With the winter months in full swing, many youngsters (and big kids alike) will be crossing their fingers for snow this January in the hope that they can dust off their sledge and hit the nearest slopes for some festive fast-paced fun. From the traditional wooden slatted sledges to today’s super-speedy plastic sledges, this age-old sport has been around for decades and is still as well loved as it was all those years ago. But as the years have passed by, the sledge has undergone a dramatic transformation. Here we take a look at the evolution of the sledge and what makes people’s snowy afternoons on the hills that little bit more exhilarating.
Sledges can be traced back as far as the medieval times, where they were used throughout Europe for transporting goods from place to place. It’s even said that the Ancient Egyptians used large sledges to help them move materials during construction work. They worked well moving across flat surfaces, such as grass, ice and snow and could be pulled by animals, speeding up the transportation process.
The 1800’s saw the introduction of toboggans, a sled with a curved front and no runners. Inuit’s made their toboggans out of whalebone but others used woods like birch, maple or ash. In the late 1800’s, not only did tobogganing become a sport but it also became somewhat of a fashion statement, with people hitting the slopes in their finest clothes! The late 1800’s also saw the first Kicksled, which was a timber frame with a handle bar and iron runners. Also known as a ‘Spark’, the Kicksled could only be used on hard, icy surfaces. Around the same time, the Bobsled was born by simply adding a steering mechanism to a toboggan. There are two types of Bobsled. The more commonly known ‘Luge’ which sees one or two riders sitting feet first on the sled, steering using straps attached to the runners. The ‘Skeleton’ saw riders drive headfirst down slopes. The ‘Luge’ became the front-runner when it was used for the 1964 Olympics and Bobsledding has been a sport ever since, in pretty much every winter Olympics.
In the late 1800’s, an inventor called Samuel Leeds Allen created the ‘Flexible Flyer’, a wooden slatted sled with a seat and T-shaped steel runners. It is best know for it’s wooden crosspiece that allowed the rider to steer with hand or foot. In the early 1900’s, Allen sold over 120,000 ‘Flexible Flyers’, as the sport became popular both in a competitive and recreational capacity.
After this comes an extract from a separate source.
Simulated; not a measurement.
{"step": "Al(CH3CH(CH2)CH3)2(Cp)* → Al(CH3CH(CH2)CH3)(Cp)* + CH3CH(CH2)CH3*", "abbreviations": {"CH3CH(CH2)CH3": "isobutyl, C4H9", "Cp": "cyclopentadienyl, C5H5"}, "face": "Al₃Sc(111)", "about": "Part of a network of reactions for the thermal atomic layer deposition of Al3Sc on itself. The slab was cut from the crystal at rev-vdW-DF2's lattice (a = 4.094 Å), and is 7.3 Å thick, with its lowest 50% of atoms held and Al and Sc outermost. In rev-vdW-DF2 it had the lowest surface energy of 9 endings of 5 low-index faces that aren't polar, each in its smallest cell, at chemical potentials midway between those of the film's equilibria with its two neighbouring solids. In rev-vdW-DF2's tests of this slab with Cl, CO and an adatom, a finer k-mesh than the energies' moved an energy of adsorption by up to 0.03 eV (2.3%), a wider cell (where the site was the same) by 0.04 eV (2.8%), and more held layers by 0.11 eV (7.6%), where the percentages are of those energies' mean size.", "method": "Plane-wave PAW DFT in our DFT code. rev-vdW-DF2 made the structures and vibrations, from starts that learned potentials proposed, and r²SCAN+rVV10, optB88-vdW and RPBE are single points on those structures. optB88-vdW is close kin to rev-vdW-DF2, so their agreement shows little, and RPBE has no dispersion, so it binds large fragments too weakly. A star marks what is adsorbed. Each fragment is alone in its cell on a clean face, where a film that grows is crowded and rough. Energies are electronic, with no zero-point energy unless they say so. The slab is Al84Sc28, with its lowest 56 atoms held, in a cell of 2.03 nm² by 27.5 Å, with a dipole correction. Its k-mesh is 2×2 shifted for structures and 2×2 shifted for energies, which are extrapolated from a Gaussian smearing of 0.2 eV. Each energy had a search for lower electronic states. rev-vdW-DF2's also tested for a magnet, and the other methods have spin only where it found one. Reactants and products are each at their lowest found, and apart, from runs that aren't among those timed here. Free molecules and solids were relaxed in rev-vdW-DF2 too, in cells and meshes of their own, and each method has one cutoff for them and the slab. Atoms count as bonded within 1.22 times the sum of their covalent radii plus 0.1 Å, and hollows of different stacking aren't told apart.", "search": "The learned potential PET-MAD began 18 scans and 40 guesses with the bonds half made, and refined the lowest, which it also tried at 24 other places. Another learned potential climbed from 32 copies of the lowest tops. DFT tried 4 of the lowest paths, and a lower one may exist. Moves between sites and conformers are taken to be faster than the step. One calculator jumped between all these structures, which is the likely cause of any warning on its trajectory's energy.", "known_errors": ["Against 15 barriers of small molecules on Ru, Rh, Ir and NiAl, derived from measurements (three are those of functionals that match molecular beams, one of them RPBE), the mean absolute error was 0.41 eV (46% of the mean size) in rev-vdW-DF2, 0.50 (55%) in r²SCAN+rVV10, 0.35 (39%) in optB88-vdW and 0.16 (18%) in RPBE. On average rev-vdW-DF2 put the 7 from the gas 0.56 eV (77%) too low, the 5 splittings on the surface 0.29 eV (31%) too low and the 3 recombinations 0.28 eV (22%) too high. In rev-vdW-DF2, 29 differences between them of over 0.2 eV (0.87 on average) were 58% off, and 86% had the right sign. So rev-vdW-DF2 missed our pass mark (0.2 eV and 25%, with differences under 50% off and 85% right in sign). RPBE met it. Trends between faces are barely tested. No measured case had a halogen, a precursor or a large ligand, or was on Mo or a silicide.", "In all 26 whole reactions that were checked against tabulated enthalpies (of metal halides, carbonyls and RuO₄), all four methods put the way from the gaseous precursor to the film too far uphill, by a mean 1.6 to 1.9 eV a molecule (47% to 57% of the mean size). Their spread doesn't show this error, and how it's shared among the steps is unknown.", "A random 162 steps were searched again on PET-MAD alone, about three times as hard and from another seed. In rev-vdW-DF2 its top was over 0.1 eV lower (about 14% of a typical barrier) in 24, and that much higher in 11. Only 10 of the lower ones were converged saddles that lead to the products, and those were at most 0.5 eV lower.", "As a test of the program alone, VASP made r²SCAN+rVV10 single points on the same structures for 83 steps of smaller fragments without spin. Its barriers differed from our DFT code's by a mean 0.003 eV (0.5% of their mean size), and by at most 0.01."], "outcome": "The top is a saddle that was converged on DFT's forces, with a negative curvature along its mode. DFT relaxations from its two sides gave the structures before and after it.", "top_above_the_reactants_eV": {"rev-vdW-DF2": 0.55, "r²SCAN+rVV10": 0.6, "optB88-vdW": 0.54, "RPBE": 0.61, "range": "0.07 eV, 12% of their mean size (0.06 eV without RPBE)"}, "top_above_the_free_molecule_eV": {"rev-vdW-DF2": -1.03, "r²SCAN+rVV10": -0.99, "optB88-vdW": -1.13, "RPBE": 1.02, "range": "2.15 eV, 206% of their mean size (0.14 eV without RPBE)", "signs": "differ"}, "reaction_energy_eV": {"rev-vdW-DF2": -0.16, "r²SCAN+rVV10": -0.18, "optB88-vdW": -0.08, "RPBE": -0.22, "range": "0.14 eV, 88% of their mean size (0.10 eV without RPBE)", "signs": "agree"}, "rates": {"about": "By transition-state theory, at kT/h over the highest in free energy of the top and the two sides, with no tunnelling, diffusion or count of equivalent paths. Where two fragments meet, a constant is per site, and is to be multiplied by both coverages. The adsorbate's atoms vibrate harmonically on a rigid slab, with imaginary modes and those under 50 cm⁻¹ raised to that, which understates the entropy of what is loosely bound.", "°C": [200, 300, 400], "forward": {"rev-vdW-DF2_zero_point_change_to_the_top_eV": -0.01, "rev-vdW-DF2_prefactor_over_the_top_at_300_°C_per_s": "3.3e+12", "log10_rate_constant_per_s": {"rev-vdW-DF2": [6.8, 7.8, 8.5], "r²SCAN+rVV10": [6.3, 7.4, 8.2], "optB88-vdW": [6.9, 7.9, 8.6], "RPBE": [6.1, 7.2, 8.0], "range": [0.8, 0.7, 0.6], "range_without_RPBE": [0.6, 0.5, 0.4]}}, "backward": {"rev-vdW-DF2_zero_point_change_to_the_top_eV": 0.0, "rev-vdW-DF2_prefactor_over_the_top_at_300_°C_per_s": "8.5e+11", "log10_rate_constant_per_s": {"rev-vdW-DF2": [4.4, 5.7, 6.6], "r²SCAN+rVV10": [3.6, 5.1, 6.1], "optB88-vdW": [5.3, 6.4, 7.3], "RPBE": [3.1, 4.7, 5.7], "range": [2.2, 1.7, 1.6], "range_without_RPBE": [1.7, 1.3, 1.2]}}, "from_the_gas": {"about": "Of an ideal gas that is trapped at every collision, and then either leaves or takes this step, on 15 sites a nm².", "collisions_per_site_and_s_at_10_Pa": [5600.0, 5100.0, 4700.0], "log10_chance_per_collision": {"rev-vdW-DF2": [0.0, 0.0, -0.1], "r²SCAN+rVV10": [0.0, 0.0, -0.1], "optB88-vdW": [0.0, 0.0, 0.0], "RPBE": [-18.0, -16.0, -14.6], "range": [18.0, 16.0, 14.6], "range_without_RPBE": [0.0, 0.0, 0.1]}}}, "in_rev-vdW-DF2": {"apart": {"Al(CH3CH(CH2)CH3)2(Cp)*": "Al to 2 Al and 1 Sc; C to 1 Sc (×2); H to 1 Sc", "Al(CH3CH(CH2)CH3)(Cp)*": "Al to 2 Al and 1 Sc; C to 1 Sc", "CH3CH(CH2)CH3*": "C to 1 Al and 1 Sc; C to 1 Sc; H to 1 Sc"}, "along_the_path": {"before": {"eV_against_the_top_on_the_structures_mesh": -0.46, "parting_Al1–C15_Å": 2.02, "bonded": "Al to 2 Al and 1 Sc; C to 1 Sc (×2); H to 1 Sc"}, "top": {"eV_against_the_top_on_the_structures_mesh": 0.0, "parting_Al1–C15_Å": 2.85, "bonded": "Al to 2 Al and 1 Sc; C to 1 Al; H to 1 Sc; C to 1 Sc"}, "after": {"eV_against_the_top_on_the_structures_mesh": -0.54, "parting_Al1–C15_Å": 4.32, "bonded": "Al to 2 Al and 1 Sc; C to 1 Al and 1 Sc; C to 1 Sc; H to 1 Sc"}}, "at_the_top": {"bonds_to_the_slab_Å": {"Al1–Al(s)": [2.59, 3.0], "Al1–Sc(s)": [2.87], "C15–Al(s)": [2.11], "H25–Sc(s)": [2.27], "C30–Sc(s)": [2.78]}, "own_bonds_Å": {"Al1–C2": 2.01, "C2–C5": 1.54, "C5–C7": 1.53, "C5–C11": 1.53, "C15–C18": 1.54, "C18–C20": 1.53, "C18–C24": 1.53, "C28–C30": 1.44, "C30–C32": 1.38, "Al1–C34": 2.07, "C32–C34": 1.46, "C28–C36": 1.38, "C34–C36": 1.47}, "bader_charge_e": -1.21, "bader_charges_e": {"Al1": 1.1, "C2": -0.71, "C5": 0.09, "C7": 0.02, "C11": 0.02, "C15": -0.61, "C18": 0.08, "C20": 0.02, "C24": 0.0, "C28": -0.08, "C30": -0.16, "C32": -0.07, "C34": -0.53, "C36": -0.09}, "work_function_eV": {"clean": 4.43, "with_it": 3.98}, "d_band_centre_of_the_bonded_atoms_when_clean_eV": 1.96, "largest_move_of_a_slab_atom_Å": 0.48, "wavenumbers_cm-1": "69i 35 47 53 70 71 84 93 96 105 109 111 131 133 167 186 194 216 227 233 258 268 304 331 371 382 388 416 418 514 540 577 591 599 639 695 741 761 804 812 814 817 867 872 889 896 919 922 933 938 962 979 982 1000 1022 1040 1058 1062 1096 1132 1136 1140 1170 1174 1189 1217 1283 1285 1292 1305 1307 1330 1345 1350 1358 1367 1369 1372 1396 1403 1426 1434 1436 1445 1447 1452 1456 1471 2690 2804 2845 2867 2867 2895 2904 2915 2930 2931 2942 2977 2990 2991 2996 3002 3007 3009 3013 3021 3107 3123 3141", "structure_Å": "Al1 0.00 0.00 2.11; C2 1.59 1.02 2.78; H3 2.16 1.52 1.95; H4 1.11 1.90 3.26; C5 2.65 0.43 3.74; H6 3.05 -0.49 3.28; C7 2.06 0.09 5.10; H8 1.27 -0.68 5.04; H9 1.62 0.98 5.57; H10 2.83 -0.30 5.78; C11 3.82 1.41 3.91; H12 4.29 1.64 2.94; H13 4.60 0.99 4.57; H14 3.47 2.36 4.35; C15 1.16 -2.56 2.55; H16 0.96 -1.66 3.17; H17 2.24 -2.72 2.75; C18 0.34 -3.72 3.16; H19 -0.65 -3.74 2.66; C20 0.10 -3.55 4.66; H21 1.07 -3.49 5.20; H22 -0.46 -2.63 4.89; H23 -0.46 -4.40 5.07; C24 1.01 -5.07 2.92; H25 1.43 -5.18 1.89; H26 0.33 -5.91 3.11; H27 1.89 -5.18 3.56; C28 -3.47 0.71 2.88; H29 -4.25 1.45 2.70; C30 -3.61 -0.71 2.68; H31 -4.54 -1.23 2.40; C32 -2.44 -1.33 3.08; H33 -2.27 -2.41 3.11; C34 -1.50 -0.31 3.51; H35 -0.86 -0.49 4.38; C36 -2.22 0.96 3.40; H37 -1.83 1.93 3.70; Sc(s) 1.65 0.68 -0.14; Al(s) 1.15 -2.23 0.47; Al(s) -1.05 -0.36 -0.23; Sc(s) 0.58 -5.08 -0.21; Sc(s) -3.79 -1.24 -0.04"}}, "notes": ["Whatever has over nine atoms other than H is in a wider cell than the rest. Each energy is taken against its own cell's clean slab.", "In RPBE the reactant lies above the free molecule at this structure, so that method's rates here mean little.", "No barrier was sought between the gas and its adsorbed state."], "run_times": ["a search for a fragment's poses with the learned potential PET-MAD (149 atoms): 2,561 s on 16 vCPUs (Intel Xeon).", "a search for a step's saddles with the learned potential PET-MAD (149 atoms): 3,311 s on 16 vCPUs (Intel Xeon).", "rev-vdW-DF2 search for a saddle and its ends in our DFT code, with the learned potential PET-MAD choosing the steps, 2 runs (149 atoms): 1,363 to 2,172 s each on 16 vCPUs (AMD EPYC, Intel Xeon).", "rev-vdW-DF2 relaxation of a slab in our DFT code (112 atoms): 53 s on 16 vCPUs (AMD EPYC).", "rev-vdW-DF2 single point on a slab in our DFT code, with a search for lower electronic states, 3 runs (112 to 149 atoms): 47 to 405 s each on 16 vCPUs (AMD EPYC).", "r²SCAN+rVV10 single point on a slab in our DFT code, with a search for lower electronic states, 2 runs (112 to 149 atoms): 153 to 450 s each on 16 vCPUs (AMD EPYC, Intel Xeon).", "optB88-vdW single point on a slab in our DFT code, with a search for lower electronic states, 2 runs (112 to 149 atoms): 37 to 47 s each on 16 vCPUs (AMD EPYC).", "RPBE single point on a slab in our DFT code, with a search for lower electronic states, 2 runs (112 to 149 atoms): 37 to 65 s each on 16 vCPUs (AMD EPYC, Intel Xeon).", "searches for saddles and their ends with a learned potential, and not DFT (149 atoms): 31 s on one shared H100.", "rev-vdW-DF2 force constants of an adsorbate by finite differences in our DFT code, 7 runs (149 atoms): 698 to 3,105 s each on 16 vCPUs (AMD EPYC, Intel Xeon)."]}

Today sledging is a popular sport around the world. When the snow comes, out comes our need for speed as we race to the nearest hill with our trusty sledge. While classic favourites, such as the toboggan and Kicksled, are still widely used, today’s sledges have become even more advanced and most importantly, lightweight. Whilst the traditional wooden sledge is still commonly used, its plastic cousin is favored by many due to its speed and durability on the slopes.
Toboggans and Saucers still are popular choices but more advanced models, such as the Stiga Cobra and Stiga Stinger are chosen due to their plastic frame which allows riders to swerve down slopes at rapid speeds. Many even now have brakes to stop a pile-up at the foot of the hill.
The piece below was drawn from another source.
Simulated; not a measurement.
{"material": "amorphous ZrO₂", "defect": "Cd in place of Zr", "method": "These results are calculated by density functional theory, in the hybrid HSE06 unless a key names another functional. The film is modelled by 6 periodic cells, with no surface, which were chosen from 12 for a low energy and a wide gap. First the learned potential PET-MAD-S 1.6 quenched them from the melt at about 70 K/ps, with springs to keep hot anions from pairing. r²SCAN then aged each by keeping whichever of over 100 local disturbances lowered it, and r²SCAN+rVV10 relaxed it to zero stress. Plain r²SCAN then relaxed its atoms once more. Each site is a random Zr atom of a cell. The film only relaxes about the defect, and isn't melted or annealed with it, so an impurity that was there during growth may be bonded otherwise. Our plane-wave PAW DFT code relaxed each charge at fixed volume and spin, first in r²SCAN (500 eV) from distorted starts and from the neighbouring charges' structures, and then in HSE06 (450 eV) from the best of those, at Γ. Spin–orbit coupling and zero-point motion are left out. Charged cells have Kumagai and Oba's correction, and vertical levels that of Gake et al., both in our own code, with the film's dielectric constants from perturbation theory in r²SCAN, at Γ in one to three of its cells.", "known_error": "In our tests, mostly on vacancies, H and main-group guests in oxides and nitrides, a site's thermodynamic level in HSE06 moved by 0.05 eV in VASP at the same structures (root mean square), by 0.2 in a cell four times as large, and by 0.2 with 60% more starts, which moved a mean of six sites by 0.1. Most hardly moved, and a few by 1 eV or more. Those starts moved HSE06's vertical levels by 0.4 eV, and formation energies in both HSE06 and r²SCAN by 0.2, apart from two sites in Si₃N₄. Where we compared them, HSE06's gaps of such cells lay from about 1.5 eV under measured ones (SiO₂ and AlN) to about 1 over (Nb₂O₅), so whether a level near an edge is in a real film's gap isn't settled.", "check_against_measurements": "In HSE06, eleven vertical levels in amorphous oxides were 0.9 eV from measured absorption, photoemission and detrapping energies (root mean square), which misses our bar of 0.6, though an absorption also has the attraction that these leave out. The error in a change was 1.2 eV, against 2.1 for predicting none. HSE06's thermodynamic levels in two silicate glasses failed against redox potentials in melts: under 80% of pairs were in order, and changes were worse than predicting none. A melt compensates each charge and these cells don't, and the errors follow the defect's charge, by about 1 eV for each unit.", "definitions": "A level is the Fermi level at which two relaxed charges are equal in energy, whatever barrier lies between them. A vertical level keeps the atoms of its first charge, and has no attraction between electron and hole. Each method's edges are its own highest filled and lowest empty levels of the same cell with nothing added. They can be tail states, and they and the film's own traps can lie on the miscoordinated atoms that a fast quench leaves. U is the level at which a charge gains an electron less that at which it loses one. It is given only at sites where every carrier is on or beside the defect, and the spin on the Cd changes in both steps with no bond between anions made or broken, so its mean needn't be the difference of the mean levels. A carrier counts as spread if under about half of it lies in a sphere of 15 atoms' volume. So small a cell can't hold a shallow, hydrogen-like state. A state with no unpaired electron is spin-restricted. Each method has its own state of each charge, which is the lowest that it found, except that one with a spread carrier has to be 0.7 eV lower to count, and one with a carrier trapped elsewhere 0.5 eV. Charges that weren't tried can be lower, as the film itself can trap further carriers. A bond is any contact within 0.45 Å of the covalent radii's sum that no third atom bridges at over 80°. Formation energies have the Fermi level at the method's own valence edge, and exchange atoms with hcp Cd and ω-Zr. They leave out what the glass itself gained, where undoing the defect shows a gain. If the Cd held all the change, its formal valence would be the charge plus 4. An atom's spin or share is that in its Voronoi cell.", "charges_tried": ["0", "−1", "−2"], "site": "2 of 6", "place_angstrom": [7.44, 0.43, 2.96], "bonds_of_the_Zr_that_was_there_in_r2scan": "O at 2.05, O at 2.07, O at 2.11, O at 2.14, O at 2.16, O at 2.17 Å", "the_host_cells_atoms_by_number_of_bonds_in_r2scan": {"O": {"2": 3, "3": 43, "4": 26}, "Zr": {"5": 1, "6": 15, "7": 16, "8": 4}}, "structure_before_relaxing_made_from_the_r2scan_host": {"lattice_angstrom": [[10.861, 0.151, -0.11], [0.15, 10.76, 0.045], [-0.113, 0.045, 11.464]], "positions_angstrom": {"O1": [0.73, 4.31, 7.29], "O2": [6.19, 6.11, 2.67], "O3": [8.78, 1.59, 7.95], "O4": [4.35, 8.71, 2.46], "O5": [4.2, 3.57, 3.59], "O6": [9.13, 3.8, 9.23], "O7": [7.6, 9.47, 9.8], "O8": [1.07, 7.69, 3.89], "O9": [5.86, 8.81, 6.15], "O10": [7.68, 1.45, 10.52], "O11": [7.83, 4.8, 4.19], "O12": [6.76, 4.52, 10.33], "O13": [4.13, 9.44, 11.27], "O14": [4.54, 1.29, 11.32], "O15": [1.92, 7.58, 10.97], "O16": [0.41, 2.26, 9.18], "O17": [2.06, 2.89, 0.31], "O18": [6.11, 3.83, 1.19], "O19": [1.89, 5.22, 5.14], "O20": [6.24, 3.5, 5.52], "O21": [0.19, 0.56, 0.43], "O22": [4.6, 7.07, 7.99], "O23": [7.41, 7.14, 4.8], "O24": [0.77, 10.2, 3.79], "O25": [3.66, 10.44, 4.67], "O26": [0.07, 10.2, 6.84], "O27": [3.08, 10.4, 7.68], "O28": [3.69, 4.33, 6.91], "O29": [3.76, 1.9, 5.94], "O30": [10.2, -0.07, 9.42], "O31": [2.92, 2.02, 8.66], "O32": [1.68, 2.32, 4.25], "O33": [6.6, 6.89, 9.81], "O34": [0.8, 1.76, 6.66], "O35": [5.22, 6.02, 5.3], "O36": [10.17, 5.62, 4.28], "O37": [10.24, 1.79, 2.98], "O38": [8.07, 9.63, 7.39], "O39": [2.84, 6.3, 2.16], "O40": [9.06, 10.29, 1.9], "O41": [8.75, 6.04, 10.92], "O42": [6.71, 9.46, 3.83], "O43": [2.85, 5.44, 9.22], "O44": [2.15, 10.86, 10.16], "O45": [7.63, 2.49, 3.04], "O46": [9.8, 7.99, 6.16], "O47": [0.65, 5.04, 10.47], "O48": [8.58, 4.92, 1.79], "O49": [0.96, 8.74, 9.03], "O50": [7.55, 6.92, 7.42], "O51": [1.6, 6.89, 7.17], "O52": [6.26, 4.65, 7.89], "O53": [5.37, 1.07, 2.92], "O54": [9.03, 4.99, 6.86], "O55": [10.57, 6.73, 1.85], "O56": [10.1, 6.87, 8.51], "O57": [10.09, 3.06, 0.39], "O58": [6.09, 0.96, 6.67], "O59": [9.24, 8.35, 3.64], "O60": [0.41, 4.04, 2.4], "O61": [6.71, 10.44, 1.16], "O62": [7.72, 7.58, 1.28], "O63": [10.16, 8.82, 0.2], "O64": [8.83, 10.87, 4.72], "O65": [4.8, 6.33, 11.43], "O66": [9.67, 2.81, 5.3], "O67": [4.3, 3.73, 10.22], "O68": [3.55, 7.81, 4.91], "O69": [1.77, 8.99, 1.58], "O70": [2.76, 0.76, 2.15], "O71": [5.67, 1.89, 8.96], "O72": [5.43, 10.08, 8.53], "Zr73": [6.92, 5.76, 0.53], "Zr74": [5.48, 7.71, 4.08], "Zr75": [2.1, 3.29, 6.04], "Zr76": [3.45, 6.35, 6.39], "Zr77": [9.7, 1.86, 10.3], "Zr78": [2.2, 3.52, 9.95], "Zr79": [5.98, 2.73, 10.94], "Zr80": [10.01, 8.99, 7.95], "Zr81": [4.66, 10.47, 6.44], "Zr82": [8.51, 6.56, 3.11], "Zr83": [-0.11, 6.03, 6.3], "Zr84": [0.94, 1.93, 1.68], "Zr85": [8.24, 5.58, 8.99], "Zr86": [4.92, 5.52, 9.45], "Zr87": [8.14, 9.26, 0.3], "Zr88": [8.09, 9.03, 5.37], "Zr89": [9.41, 3.56, 3.41], "Zr90": [4.7, 10.61, 1.38], "Zr91": [6.38, 8.25, 8.31], "Zr92": [7.22, 0.53, 8.55], "Zr93": [1.25, 6.65, 9.27], "Zr94": [5.25, 2.88, 7.09], "Zr95": [7.05, 5.39, 6.02], "Zr96": [2.51, 9.1, 3.61], "Zr97": [10.63, 8.91, 2.32], "Zr98": [10.33, 5.08, 0.46], "Zr99": [10.6, 0.93, 4.9], "Zr100": [3.9, 0.38, 9.58], "Zr101": [9.94, 3.18, 7.4], "Zr102": [0.9, 9.53, 11.03], "Zr103": [3.56, 7.54, 0.77], "Zr104": [1.12, 0.43, 8.23], "Zr105": [6.09, 3.96, 3.24], "Zr106": [1.28, 5.77, 3.23], "Zr107": [3.61, 1.68, 3.81], "Cd108": [7.44, 0.43, 2.96]}}, "gap_in_hse06_ev": 5.35, "gap_in_r2scan_ev": 4.2, "levels": [{"charges": "0/−1", "above_valence_edge_in_hse06_ev": 2.15, "below_conduction_edge_in_hse06_ev": 3.2, "above_valence_edge_in_r2scan_ev": 1.14, "notes_on_hse06": ["Here the spin changes on the atoms beside the Cd, and hardly on the Cd itself."]}, {"charges": "−1/−2", "above_valence_edge_in_hse06_ev": 1.31, "below_conduction_edge_in_hse06_ev": 4.04, "above_valence_edge_in_r2scan_ev": 0.64, "notes_on_hse06": ["Here the spin changes on the atoms beside the Cd, and hardly on the Cd itself."]}, {"charges": "0/−2", "above_valence_edge_in_hse06_ev": 1.73, "below_conduction_edge_in_hse06_ev": 3.62, "above_valence_edge_in_r2scan_ev": 0.89}], "vertical_levels": [{"from_charge": "−1", "to_charge": "−2", "above_valence_edge_in_hse06_ev": 2.71, "below_conduction_edge_in_hse06_ev": 2.64}, {"from_charge": "−2", "to_charge": "−1", "above_valence_edge_in_hse06_ev": 0.25, "below_conduction_edge_in_hse06_ev": 5.1}], "states_in_hse06": [{"charge": "0", "unpaired_electrons": 0, "carriers": "on or beside the defect", "lowest_of_the_charges_tried_at_fermi_levels": "below 1.73 eV", "formation_energy_in_r2scan_ev": 10.12, "bonds_of_the_added_Cd": "O at 2.12, O at 2.22, O at 2.23, O at 2.24, O at 2.32 Å", "new_bonds_between_anions": ["O40–O61 at 1.45 Å"], "other_minima": [{"uncorrected_energy_over_this_in_hse06_ev": 0.13, "unpaired_electrons": 0}, {"uncorrected_energy_over_this_in_hse06_ev": 1.0, "unpaired_electrons": 2}], "unpaired_electrons_tried_in_either_method": [0, 2], "starts": {"HSE06": 4, "r²SCAN": 18}, "largest_force_ev_per_angstrom": 0.018, "relaxed_positions_of_atoms_that_moved_over_0.15_angstrom": {"O2": [6.12, 6.0, 2.74], "O7": [8.13, 9.17, 9.42], "O10": [7.65, 1.51, 10.37], "O33": [6.58, 7.04, 9.86], "O38": [7.99, 9.77, 7.17], "O40": [7.93, 10.29, 1.05], "O41": [8.79, 6.28, 10.91], "O42": [6.59, 9.34, 3.86], "O49": [0.79, 8.69, 9.07], "O53": [5.32, 1.01, 2.73], "O59": [9.17, 8.47, 3.46], "O61": [6.64, 9.86, 0.56], "O62": [7.65, 7.39, 1.41], "O63": [10.12, 8.89, 0.38], "O64": [8.97, 10.84, 4.77], "O72": [5.56, 10.09, 8.67], "Zr73": [6.81, 5.67, 0.65], "Zr80": [9.86, 9.01, 7.98], "Zr87": [8.19, 8.6, -0.1], "Zr92": [7.22, 0.61, 8.41], "Zr97": [10.76, 8.73, 2.37]}}, {"charge": "−1", "unpaired_electrons": 1, "carriers": "on or beside the defect", "formation_energy_in_r2scan_ev": 11.26, "correction_included_in_hse06_ev": 0.09, "bonds_of_the_added_Cd": "O at 2.13, O at 2.25, O at 2.26, O at 2.30, O at 2.31, O at 2.42 Å", "atoms_with_most_spin": [{"atom": "O40", "spin": 0.81, "from_the_added_atom_angstrom": 2.3, "bonds": "Zr at 2.16, Zr at 2.23, Cd at 2.26 Å"}, {"atom": "O59", "spin": 0.11, "from_the_added_atom_angstrom": 3.3, "bonds": "Zr at 2.00, Zr at 2.04, Zr at 2.23 Å"}], "other_minima": [{"uncorrected_energy_over_this_in_hse06_ev": 0.26, "unpaired_electrons": 1}, {"uncorrected_energy_over_this_in_hse06_ev": 2.5, "unpaired_electrons": 1, "carriers": "some trapped elsewhere in the film"}], "unpaired_electrons_tried_in_either_method": [1], "starts": {"HSE06": 5, "r²SCAN": 12}, "largest_force_ev_per_angstrom": 0.04, "relaxed_positions_of_atoms_that_moved_over_0.15_angstrom": {"O32": [1.76, 2.47, 4.22], "O42": [6.59, 9.37, 3.91], "O45": [7.68, 2.63, 3.02], "O53": [5.28, 1.17, 2.78], "O59": [9.16, 8.45, 3.52], "O61": [6.7, 10.23, 1.08], "O64": [8.92, 10.83, 4.9]}}, {"charge": "−2", "unpaired_electrons": 0, "lowest_of_the_charges_tried_at_fermi_levels": "above 1.73 eV", "formation_energy_in_r2scan_ev": 11.9, "correction_included_in_hse06_ev": 0.34, "bonds_of_the_added_Cd": "O at 2.16, O at 2.17, O at 2.27, O at 2.30, O at 2.35 Å", "unpaired_electrons_tried_in_either_method": [0], "starts": {"HSE06": 2, "r²SCAN": 8}, "largest_force_ev_per_angstrom": 0.028, "relaxed_positions_of_atoms_that_moved_over_0.15_angstrom": {"O7": [8.01, 9.33, 9.58], "O9": [5.73, 8.79, 6.23], "O13": [3.87, 9.48, 11.26], "O32": [1.81, 2.5, 4.16], "O38": [7.97, 9.69, 7.26], "O40": [9.1, 10.14, 1.73], "O42": [6.62, 9.32, 3.88], "O53": [5.32, 1.06, 2.76], "O61": [6.59, 10.09, 0.8], "O63": [10.28, 8.73, 0.11], "O72": [5.5, 10.08, 8.68], "Zr80": [9.84, 9.01, 8.12], "Zr87": [8.22, 9.14, 0.21]}}]}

The latest Metal frames with steering wheels are also becoming more and more popular, offering controlled but speedy rides. The Snowracer range, with its steering mechanism, robust frame and brakes, offers fast-paced thrills for the sledging enthusiast.
The sledge has come a long way from its early days of simply transporting goods and people. Today it is the tool for a fun-filled family day out. So get ready for the snow and make sure you have your sledge poised and ready to go.